Exercise aim:
For the material below, return exactly the lines starting at the one holding "NbV₂Ru & Fm3̄m & - & r2SCAN & 14 \\" and ending at the one holding "Calculations on Rh_2", counting both as part of the range.

Stored data:
Within HSE06, a N(O) center in Ag1 Cd2 Ga1 O4 (space group I-42m, tetragonal) (1/16 substitution) is found to have a D(E) averaged from about 0.4 eV below to about 0.4 eV above EF of 0.093 states/eV per atom.
Within r2SCAN, a Sr(K) center in Cs1 In2 K1 Pb2 (space group P4mm, tetragonal) (1/4 substitution) (remark: doubtful) is found to have a D(E) averaged from about 0.4 eV below to about 0.4 eV above EF of 0.206 states/eV per atom.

Simulation summary

1. SiSn in Fmmm, neutral Sn vacancy, 32-atom simulation cell, Sn-rich chemical potentials: r2SCAN+D3(BJ)+SOC (remark: doubtful: it includes the strain energy of another functional's geometry) formation enthalpy 1.68 eV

Computed values

RPBE-D3//r2SCAN+rVV10 run on ZrCp(NMe2)3 adsorbed on fluorinated monoclinic HfO2(-111), with 18.3 F per nm², coverage 0.76 per nm², intact (remark: not checked against measurements; partly dissociated, with a bond stretched by over 18%; the surface is metastable, as it has a lower form; a bond of the surface opens) finished: adsorption energy (negative if bound) = -2.06 eV
HSE06-D3//r2SCAN+rVV10 run on SiH(NMe2)3 adsorbed on Si(100)-(2×1), with one NH2 and one H on each dimer, and every NH2 on the same side of the row, coverage 0.85 per nm², intact (remark: not checked against measurements) finished: adsorption energy (negative if bound) = -0.69 eV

Computed values

Compound & Symmetry & measured & Theory & Volume [Å³ per atom] \\
\hline
Hf2Mn3Fe & P63/mmc & - & r2SCAN & 15 \\
cesium hydride (CsH) & Cmcm & CsH (Fm-3m): volume 32.40 Å³/atom (diffraction) & r2SCAN+rVV10 & 28 \\
nickel trifluoride (NiF₃) & Fm3̄m & - & r2SCAN+U & 13 \\
NbV₂Ru & Fm3̄m & - & r2SCAN & 14 \\
Li₂ZnSn₅ & I4̄2d & - & r2SCAN & 27 \\
Na₂FeCl₄ & Pbam & - & r2SCAN+U+rVV10 & 22 \\
KMnBr₃ & Pnma & - & r2SCAN+U & 29 \\
K₂CaTa₂O₇ & I4/mmm & - & r2SCAN & 14 \\
rhenium pentachloride (ReCl₅) & C2/c & - & r2SCAN+rVV10 & 24 \\
CsAsS2 & P21/c & - & r2SCAN & 36 \\
ZrMoI₇ & Cm & - & r2SCAN+rVV10 & 39 \\
CsAgZrSe₃ & Cmcm & - & r2SCAN+rVV10 & 28 \\
Tc₄N₃ & I4/mmm & - & r2SCAN & 11 \\
β-SnS & Cmcm & SnS (Pnma): volume 24.54 Å³/atom (diffraction) & PBE & 25 \\
cesium tetraiodomercurate (Cs₂HgI₄) & P2₁/m & Cs2HgI4 (P21): volume 50.80 Å³/atom (diffraction) & r2SCAN & 50 \\
Cu₂TcO₄Cl₃ & P2₁ & - & r2SCAN & 19 \\
Ag₂SiP₂ & I4̄2d & - & r2SCAN+rVV10 & 18 \\
RbAg3S2 & C2/m & volume 23.08 Å³/atom (diffraction) & PBE & 24 \\
Tl₂Bi₂CuO₅ & P4 & - & r2SCAN+rVV10 & 21 \\
Ba₂TiTaO₆ & Fm3̄m & - & r2SCAN & 13 \\
Ag2Nb4O11 & P-1 & Ag2Nb4O11 (Cc): volume 12.12 Å³/atom (diffraction) & r2SCAN & 13 \\
FeInIrO₆ & P3 & - & r2SCAN+U & 11 \\
CsRbSe & P4/nmm & - & r2SCAN+rVV10 & 45 \\
BaCu₂ZrS₄ & Pc & - & r2SCAN & 21 \\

Computed values

Calculations on Rh_2 cluster adsorbed on Ru(0001) (most stable 3D or vertical isomer) with r²SCAN+rVV10 yield a minimum Rh-Rh interatomic distance in the cluster of 2.35 Å, a shortest interatomic distance to Ru in the surface of 2.43 Å, a Bader charge transfer from the cluster to the support (positive when the cluster loses electrons) of -0.13 e, a net Hirshfeld spin moment of the cluster of 2.4 μB and an adhesion energy from a single-point free-cluster reference at the supported geometry (positive if bound) of 4.69 eV.
With r²SCAN + transition-state theory with r²SCAN vibrations, we obtain for the Al vacancy on Al/Au-terminated fluorite AuAl2(110) (ideal bulk termination) (remark: this method missed its lab check on pure metals' adatoms; this ideal face wouldn't be stable in equilibrium) a base-10 logarithm of the defect diffusion coefficient (cm²/s) across [-110] at 300 °C of -6.0, a base-10 logarithm of the surface mass-transport coefficient δD in cm³ s⁻¹ across [-110] at 100 °C, stoichiometric material of -25.3, a base-10 logarithm of the surface mass-transport coefficient δD in cm³ s⁻¹ across [-110] at 300 °C, stoichiometric material of -20.1 and a base-10 logarithm of the surface mass-transport coefficient δD in cm³ s⁻¹ across [-110] at 400 °C, stoichiometric material of -18.7.
Calculations on orthorhombic calcium monosilicide (CaSi) (Cmcm, #63) (0.2 at.% Ca-rich) with r²SCAN + transition-state theory with r²SCAN vibrations (remark: this method missed its lab check on diffusion in compounds; a lower path may exist; uses lower magnetic states in which it wasn't relaxed) yield an activation energy for net-transport (non-tracer) diffusion of whole formula units along the b axis at 300 °C of 3.69 eV, a log10 of the mass-transport (not tracer) diffusion coefficient of whole formula units in cm²/s at 100 °C along the b axis of -50.1, a log10 of the mass-transport (not tracer) diffusion coefficient of whole formula units in cm²/s at 300 °C along the b axis of -32.7, a log10 of the mass-transport (not tracer) diffusion coefficient of whole formula units in cm²/s at 400 °C along the b axis of -27.8, an Arrhenius prefactor for net mass transport of formula units along [010], non-tracer diffusivity of 0.6 cm²/s and a ΔV* of the net-transport diffusivity of whole formula units (not tracer), along b of 1.25 atomic volumes.
Calculations on gaseous IrMe(CO)3 (name: tricarbonyl(methyl)iridium) with B2GP-PLYP-D3(BJ)//ωB97X-D3(BJ) (remark: not checked against measurements) yield a VIE of 8.75 eV, an adiabatic ionization potential of 8.66 eV, a vertical electron affinity (VEA) of 1.00 eV, an adiabatic electron affinity Eea of 1.23 eV and an anion VDE of 1.27 eV.
Calculations on the RuAl(110) surface carrying 8.0 adsorbed sulfur atoms per nm², with no adsorbates beforehand (1.00 nm² supercell) with r²SCAN+rVV10 (remark: from a provisional projection; r2SCAN+rVV10's magnetism here may be an artefact) yield a mean S-Ru ICOHP (added S bonded to 1 Al and 2 Ru) of -3.04 eV, a mean S-Ru bond order ICOBI (added S bonded to 1 Al and 2 Ru) of 0.55, a mean S-Al ICOHP (added S bonded to 1 Al and 2 Ru) of -4.66 eV and a mean S-Al bond order ICOBI (added S bonded to 1 Al and 2 Ru) of 0.62.
With ωB97X-D3(BJ), we obtain for gaseous MoH(CH2CHCH2)(SiH3)Cp(CO) a molecular dipole moment of 3.37 D.
With PBEsol on HSE06 geometries, we obtain for the W_In-V_Ga complex in monoclinic indium gallium zinc oxide (InGaZnO4) (P2/m, #10) (Ga and Zn ordered in rows, charge +2, spin 1, on the In site with 6 O at a mean 2.19 Å, about C1 symmetry, nucleus: Zn with 4 O at 1.92 to 2.00 Å, 4.09 Å from the atom with the most spin) (remark: the isotropic part lacks core polarization) an isotropic part of the zinc-67 hyperfine coupling of -11.4 MHz and a Zn-67 anisotropic HFCC A_dip (A∥ = A_iso + 2A_dip) of 3.12 MHz.
With PBE0-D3(BJ)/SMD//B3LYP-D4, we obtain for aqueous Si-Ge scission with HF2⁻ as the etching species (Si(GeH3)2F-GeH3 cluster for SiGe) (3 extra explicit H2O, [etchant] = 1 M, associative pathway) (remark: this method missed its lab check) a ΔG of the reactant complex vs. separated reactants (25 °C) of 29.0 kJ mol⁻¹, a ΔG of the first intermediate (adduct) vs. separated reactants at 25 °C of 27.8 kJ mol⁻¹, a relative Gibbs energy ΔG of INT2 (bond cleaved, incoming group bound to the central atom, 25 °C, separated reactants as zero) of 68.7 kJ mol⁻¹ and a free energy of the product complex with respect to the isolated reactants at 25 °C of -53.6 kJ mol⁻¹.
With transition-state theory with Eckart tunneling on PW6B95-D3(BJ)//ωB97X-D3(BJ), we obtain for the gas-phase abstraction Ni(tmeda)Cl2 + OH → Ni(CH3N(CH3)CH2CHN(CH3)CH3)Cl2 + H2O (tmeda: tetramethylethylenediamine) (remark: not checked against measurements; spin-contaminated) a log10 of the high-pressure-limit rate constant (cm³ molecule⁻¹ s⁻¹) at 100 °C of -15.7, a log10 of the high-pressure-limit rate constant (cm³ molecule⁻¹ s⁻¹) at 200 °C of -15.3, a log10 of the high-pressure-limit rate constant (cm³ molecule⁻¹ s⁻¹) at 300 °C of -15.0 and a log10 of the high-pressure-limit rate constant (cm³ molecule⁻¹ s⁻¹) at 400 °C of -14.8.
With r²SCAN on PBEsol geometries, we obtain for B atoms randomly occupying interstitial sites in hexagonal titanium (Ti) (P63/mmc, #194) (N_defects/N_sites = 3.1/100) an approximate relative contribution of titanium to the PDOS at EF of 100 % and an approximate relative contribution of boron to the PDOS at EF of 0.0 %.
Calculations on tetrakis(dimethylamido)zirconium adsorbed on amorphous SiO2 with 4.1 OH per nm² (1.45 nm² cell) with rev-vdW-DF2//r²SCAN+rVV10 (remark: not checked against measurements; one patch of a glass that a learned potential made; the slab has a lower form) yield an energy of molecular adsorption, with negative values meaning bound of -1.27 eV.
With HSE06 ΔSCF on r²SCAN geometries, we obtain for the V_As-H_i complex in gallium monoarsenide (GaAs) (charge +2, atom: As with 4 Ga at 2.40 to 2.50 Å, 4.0 Å from the defect) (remark: such values missed their lab check; one k-point can split like atoms by about 0.3 eV) a binding-energy shift of the As 3d photoemission peak from its position in the defect-free material of 0.62 eV.
Calculations on the isolated neutral Cl–Mn diatomic system (most stable electronic state found, E = 0 for the dissociated atoms) with scalar-relativistic MP2 (remark: not checked against measurements) yield an interaction energy ΔE_int at 0.2 Å of 8144.3 eV, an interaction energy ΔE_int at 0.25 Å of 5159.9 eV, an interaction energy ΔE_int at 0.3 Å of 3376.8 eV, an interaction energy ΔE_int at 0.35 Å of 2297.5 eV, an interaction energy ΔE_int at 0.4 Å of 1606.9 eV and an interaction energy ΔE_int at 0.45 Å of 1151.8 eV.
Calculations on the reaction CHC(O)O* → CC(O)O* + H* on Ir(211) with harmonic transition-state theory on optB88-vdW//rev-vdW-DF2 (remark: the same calculation in rev-vdW-DF2 missed its lab check on barriers; the saddle has no imaginary mode on a rigid slab; the saddle is mainly another motion than the bond's breaking) yield a decadic logarithm of the forward rate coefficient in s⁻¹ at 200 °C of 4.5, a decadic logarithm of the forward rate coefficient in s⁻¹ at 300 °C of 6.1, a decadic logarithm of the forward rate coefficient in s⁻¹ at 400 °C of 7.1 and a log10 of the reverse reaction rate per site in s⁻¹ at unit coverages and 300 °C of 1.1.
Calculations on gaseous HOI (name: hypoiodous acid) with ωB97M-V//ωB97X-D3(BJ) yield an O 2p contribution to the orbital occupied by the extra electron at the optimized anion geometry of 70 %, an I 5p contribution to the orbital occupied by the extra electron at the optimized anion geometry of 26 % and an RMS orbital radius of the additional electron in the relaxed negative ion of 1.7 Å.
Calculations on an O atom (in O2S; bonded to S, and to Cu of the surface; one of 2 alike) of reacted SO2Cl2 (split into O2S (on Cu) and 2 × Cl (on Cu)) on adsorbate-free Cu (111) facet (coverage 1.14 × 10¹⁴ cm⁻²) with r²SCAN+rVV10 (remark: other products may be lower) yield a d(O–S) of 1.50 Å, a d(O–Cu_surf) of 2.02 Å and a height above the topmost non-hydrogen atom of the adsorbate-free surface of 2.1 Å.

First-principles data

B3LYP-D4/C-PCM predicts that the first transition state in the aqueous cleavage of the Si-N bond of Si(NHSiH3)(NH2)2-NH2 (a cluster model of silicon nitride) by F⁻ (3 further explicit waters, etchant at 1 mol/L, associative path; at this point: Si-F forms) has a Si–N distance to the leaving group of 1.771 Å, an abs(ν_imag) of 141 cm-1, an incipient Si–F bond length of 2.390 Å and a ∠(forming bond, bond to LG) of 176 °.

DFT results

Mn₄ScLuO₈ (C2/m, no. 12) by PBEsol (remark: not the ground state) → net spin moment 1.3 μB/atom
NiLa₅Sb₃O₁₆ (P-1, no. 2) by r2SCAN → net spin moment 0.1 μB/atom
1T-VTe2 (P-3m1), +2% uniaxial strain along [0001] by PBE+D3(BJ) → net spin moment 0.2 μB/atom
NiAu₂ScO₄ (P-3m1, no. 164) by WC (remark: not the ground state) → net spin moment 0.1 μB/atom
CoLiF₄ (P2₁/c, no. 14), -2% uniaxial strain along [010] by PBE → net spin moment 0.0 μB/atom
SnRuSr₂O₆ (P4/mmm, no. 123) by rVV10 → net spin moment 0.2 μB/atom
FeYS₃ (Pm-3m, no. 221) by PBE → net spin moment 0.5 μB/atom
K2NaCrF6 (Fm-3m) by PBE+U → net spin moment 0.3 μB/atom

Calculated properties

IrP<sub>3</sub>O<sub>9</sub> (P-1), vacancy on the O sublattice (V<sub>O</sub>), atomic position 2i: 0.33, 0.88, 0.07 | DD-RSH-CAM (remark: further charges may be stable) | (0/-) acceptor level above the valence band 5.17 eV | (0/-) acceptor level below the conduction band 2.21 eV | (-/2-) double acceptor level above the valence band 7.13 eV | (-/2-) double acceptor level below the conduction band 0.24 eV
Zn<sub>2</sub>Sn<sub>2</sub>AsP<sub>3</sub> (C2), Sn-on-Zn antisite defect (Sn<sub>Zn</sub>) | r2SCAN with HSE06 band edges | (2+/+) double donor level above the valence band 1.21 eV | (2+/+) double donor level below the conduction band 0.18 eV | (+/0) donor level above the valence band 1.22 eV | (+/0) donor level below the conduction band 0.17 eV
ZrSnF6 (P2/c), interstitial H | DD-RSH-CAM (remark: further charges may be stable) | (+/-) transition level above the valence band 4.10 eV | (+/-) transition level below the conduction band 2.48 eV
KScO2 (R-3m), Mg on Sc's site | r2SCAN with HSE06 band edges (remark: further charges may be stable) | (0/-) acceptor level above the valence band 1.05 eV | (0/-) acceptor level below the conduction band 4.31 eV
compound & symmetry & system & measured & functional & result \\
\hline
Rb3TaS4 & I-43m & on the lattice of Rb3TaSe4 & - & DFT-r2SCAN & computed band gap 2.99 eV \\
Ba3Sr3Ir3Al2Ga & Cm & +1.6% uniaxial strain along [010], other dimensions held & - & MACE-MPA-0 (machine-learned potential) & energy relative to the unstrained cell 1.195 meV/atom; uniaxial stress, positive in tension 0.668 GPa \\
SnO2 & Fd-3m & - & SnO2 (tetragonal, P42/mnm): formation enthalpy -580.7 kJ/mol, or -2.006 eV/atom (298 K) & DFT-r2SCAN & formation energy -1.63 eV per atom \\
HgZn4S2Te3 & R3m & +1% biaxial strain in the (0001) plane & - & PBE0 & computed band gap 0.98 eV \\
HfZr4Zn & P4/mmm & - & - & rMS-RPBEl & formation energy -0.07 eV per atom \\
C10H9BrN2O & P-1 & - & - & rVV10 & volume 10.1 Å³ per atom \\
TaRu3 & I4/mmm & - & - & WC & volume 14.5 Å³ per atom \\
As2O3 & R3m & -1% uniaxial strain parallel to [1-100] & unstrained As2O3 (monoclinic, P21/c): band gap 4.0 eV & HSE06+D3 & computed smallest direct gap 4.619 eV; hole mass (harmonic mean over directions) 1.247 m_e; energy relative to the unstrained cell 0.793 meV/atom; uniaxial stress, positive in tension -1.293 GPa \\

Solution for this task:
NbV₂Ru & Fm3̄m & - & r2SCAN & 14 \\
Li₂ZnSn₅ & I4̄2d & - & r2SCAN & 27 \\
Na₂FeCl₄ & Pbam & - & r2SCAN+U+rVV10 & 22 \\
KMnBr₃ & Pnma & - & r2SCAN+U & 29 \\
K₂CaTa₂O₇ & I4/mmm & - & r2SCAN & 14 \\
rhenium pentachloride (ReCl₅) & C2/c & - & r2SCAN+rVV10 & 24 \\
CsAsS2 & P21/c & - & r2SCAN & 36 \\
ZrMoI₇ & Cm & - & r2SCAN+rVV10 & 39 \\
CsAgZrSe₃ & Cmcm & - & r2SCAN+rVV10 & 28 \\
Tc₄N₃ & I4/mmm & - & r2SCAN & 11 \\
β-SnS & Cmcm & SnS (Pnma): volume 24.54 Å³/atom (diffraction) & PBE & 25 \\
cesium tetraiodomercurate (Cs₂HgI₄) & P2₁/m & Cs2HgI4 (P21): volume 50.80 Å³/atom (diffraction) & r2SCAN & 50 \\
Cu₂TcO₄Cl₃ & P2₁ & - & r2SCAN & 19 \\
Ag₂SiP₂ & I4̄2d & - & r2SCAN+rVV10 & 18 \\
RbAg3S2 & C2/m & volume 23.08 Å³/atom (diffraction) & PBE & 24 \\
Tl₂Bi₂CuO₅ & P4 & - & r2SCAN+rVV10 & 21 \\
Ba₂TiTaO₆ & Fm3̄m & - & r2SCAN & 13 \\
Ag2Nb4O11 & P-1 & Ag2Nb4O11 (Cc): volume 12.12 Å³/atom (diffraction) & r2SCAN & 13 \\
FeInIrO₆ & P3 & - & r2SCAN+U & 11 \\
CsRbSe & P4/nmm & - & r2SCAN+rVV10 & 45 \\
BaCu₂ZrS₄ & Pc & - & r2SCAN & 21 \\

Computed values

Calculations on Rh_2 cluster adsorbed on Ru(0001) (most stable 3D or vertical isomer) with r²SCAN+rVV10 yield a minimum Rh-Rh interatomic distance in the cluster of 2.35 Å, a shortest interatomic distance to Ru in the surface of 2.43 Å, a Bader charge transfer from the cluster to the support (positive when the cluster loses electrons) of -0.13 e, a net Hirshfeld spin moment of the cluster of 2.4 μB and an adhesion energy from a single-point free-cluster reference at the supported geometry (positive if bound) of 4.69 eV.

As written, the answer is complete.